• How to complete this task:
Answer these questions from the text on air pollution in Delhi.
1. What was the air quality index at 7 am on Sunday?
2. On which two dates did Arvind Kejriwal say that primary schools would remain closed?
3. Which category does an AQI between 201 and 300 fall into?

• Text:
>>

The air quality index deteriorated from 415 at 4 pm on Saturday to 460 at 7 am on Sunday, which was later recorded at 461 at 11 am, according to the Central Pollution Control Board (CPCB).
Considering the high pollution levels, Delhi Education Minister Atishi on Sunday announced that primary schools in Delhi will stay closed till November 10.
Taking to social media platform ‘X’ Atishi wrote, “As pollution levels continue to remain high, primary schools in Delhi will stay closed till November 10. For Grade 6-12, schools are being given the option of shifting to online classes.”
Earlier, Chief Minister Arvind Kejriwal had announced on November 2 that all government and private primary schools in Delhi will remain closed on November 3 and November 4, in view of the rising pollution levels.
Under the Centre’s air pollution control plan, all emergency measures, including a ban on polluting trucks, commercial four-wheelers, and all types of construction, are mandated to be initiated and enforced in the National Capital Region if the AQI crosses the 450-mark.
An AQI between 0-50 is considered ‘good’, 51-100 ‘satisfactory’, 101-200 ‘moderate’, 201-300 ‘poor’, 301-400 ‘very poor’ and 401-450 ‘severe’. An AQI above 450 falls in the ‘severe plus’ category.

<<

• Dataset extract:
>>

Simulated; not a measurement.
{"formula": "CaNiIr2Ga4", "space_group": "R-3m", "property": "orbital make-up of the electronic states", "method": {"name": "r²SCAN, with Löwdin's projections of the states", "program": "our DFT code", "known_error": "In our tests on 61 crystals, our DFT code and VASP agreed within 0.05 eV on a centre and 1 point on a share nine times in ten, but another choice of orbitals often changes a share by 10 to 60% of itself, and typically moves a centre by 0.1 eV, or by 0.3 for an early metal's d and 0.7 for a metal's p."}, "notes": ["Our DFT code projects the states on free atoms' orbitals, made orthogonal by Löwdin's method, and our own script averages over energy, so counts and shares are approximate.", "A shell's centre is the mean energy of the middle 80% of its filled states, over all its element's atoms, and its marks are the means around their 10% and 90% points. Its count includes its share of the bonds, so a formally empty shell has one too.", "Energies are from the Fermi level, and states are counted down to −12 eV, or −17 for Ga 4s and Ga 4p. A shell may have gaps between its marks, so its centre is a mean and needn't be a level. Weight in a distant band can pull a mark far out, and the centre too.", "Densities of states are of both spins, and are converged to about 5%, except beside narrow peaks and in dips. Those at the Fermi level are averaged over about 0.1 eV, so beside a steep edge they take in its tail.", "The rest of the states lies in shells that aren't named, such as most elements' outer s, or in no orbital, as between the atoms. Most metals' empty p shells aren't projected on, so their neighbours' counts and shares take in part of that weight.", "The empty d shell of Ca is projected on for the shares, and not for the counts.", "The d shell of Ca is wide enough to take in part of the neighbours' states, so its weight at the Fermi level can be too high.", "These states are calculated without spin–orbit coupling, which would split Ir 5d."], "structure": {"cell": {"a": 4.176, "c": 26.357}, "sites": [["Ca", "3a", 0, 0, 0], ["Ni", "3b", 0, 0, 0.5], ["Ir", "6c", 0, 0, 0.2314], ["Ga", "6c", 0, 0, 0.1341], ["Ga", "6c", 0, 0, 0.4046]], "relaxed_in": "r²SCAN", "starting_structure": "a calculated one from the Alexandria database"}, "values": {"filled_shells": {"Ni 3d": {"electrons_per_atom": 8.9, "centre_eV": -2.16, "lower_mark_eV": -3.9, "upper_mark_eV": -1.1}, "Ir 5d": {"electrons_per_atom": 8.1, "centre_eV": -3.05, "lower_mark_eV": -5.6, "upper_mark_eV": -1.3}, "Ga 4s": {"electrons_per_atom": 1.2, "centre_eV": -7.14, "lower_mark_eV": -10.2, "upper_mark_eV": -2.5}, "Ga 4p": {"electrons_per_atom": 2.3, "centre_eV": -3.96, "lower_mark_eV": -8.5, "upper_mark_eV": -0.9}}, "states_at_the_fermi_level_per_eV_per_atom": 0.5, "mean_states_per_eV_per_atom_in_ranges_from_the_fermi_level": {"−1.5 to 0 eV": 0.46, "−0.3 to 0 eV": 0.48, "0 to 0.3 eV": 0.42, "0 to 1.5 eV": 0.4}, "shares_at_the_fermi_level_percent": {"Ir 5d": 32, "Ga 4p": 30, "Ni 3d": 16, "Ca 3d": 11, "Ga 4s": 6, "the rest": 6}, "states_at_the_fermi_level_per_eV_per_atom_of_its_element": {"Ca 3d": 0.45, "Ni 3d": 0.65, "Ir 5d": 0.63, "Ga 4s": 0.059, "Ga 4p": 0.3}}, "ground_state": {"method": "r²SCAN", "program": "our DFT code", "energy_above_hull_meV_per_atom": 73, "magnetic_order": "none"}, "notes_on_the_results": {"notes": ["Within 1.5 eV of the Fermi level the density of states, per eV and atom and averaged over about 0.1 eV, is highest (1.01) at the lower end of that range. Within 1.5 eV of the Fermi level it is lowest (0.30) at −0.35 eV."]}, "run_times": {"this_property": ["Our DFT code, r²SCAN single point with density of states, 2 runs (8 atoms, 10×10×10 k-mesh, 18×18×18 k-mesh for the density of states): 28 to 31 s each on 16 vCPUs (AMD EPYC).", "Of these, the runs added for the analysis of the shells (methods run: r²SCAN) used 7.5 vCPU-minutes.", "Of these, the runs added for the analysis of the Fermi level (methods run: r²SCAN) used 8.3 vCPU-minutes.", "A calculation may also rest on runs that weren't added for it."]}}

<<

• Output:
1. The air quality index was 460 at 7 am on Sunday.
2. He said that they would remain closed on November 3 and November 4.
3. It falls into the ‘poor’ category.